SAN JOSE, Calif. — Intel Corp., joining the increasingly pessimistic chorus from high-tech businesses, warned Thursday that poor domestic computer sales will cause it to fall short of fourth-quarter revenue projections.
Intel said that because several large orders have been canceled, fourth-quarter revenue will be flat from the previous quarter, down from previous expectations of a 4 percent to 8 percent increase.
Margins and expenses are expected to remain the same.
But Intel said it expected to earn only $675 million from interest and investments in this quarter, down from previous expectations of $950 million. The company blamed that slide partly on the poor performance of the equity markets this fall.
Before the announcement, shares of Intel finished regular trading up 56 cents to $32.13 on the Nasdaq Stock Market. The stock continued to rise, to $32.52, in the extended-trading session, though shares have fallen in the past few days on worries Intel would issue such a warning.
As recently as Nov. 29, shares of Intel were trading above $43.
Intel plans to release its earnings report on Jan. 16. Analysts surveyed by First Call/Thomson Financial had been expecting 42 cents a share, up from 35 cents per share in same period last year.

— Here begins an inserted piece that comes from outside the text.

Experiment gives KNiF3 (cubic perovskite, for Ni-F) a bond length of 2 Å.

Experiment gives ErMo6S8 (R-3, rhombohedral, shortest intracluster distance, within Mo3 triangle, for Mo-Mo) a bond length of 2.7 Å.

As the leading maker of chips for PCs, Intel’s fortunes are indirectly tied to the PC market. Leading PC makers such as Gateway and Apple Computer have warned in recent days that holiday sales in the United States have been slower than expected, sending technology stocks lower across the board.
Microsoft Corp., for example, fell $3.56 to $53.13 Thursday and is now more than 50 percent off its all-time high.
The computer sales slowdown has been blamed on a saturated market and fears of an overall downturn in the economy.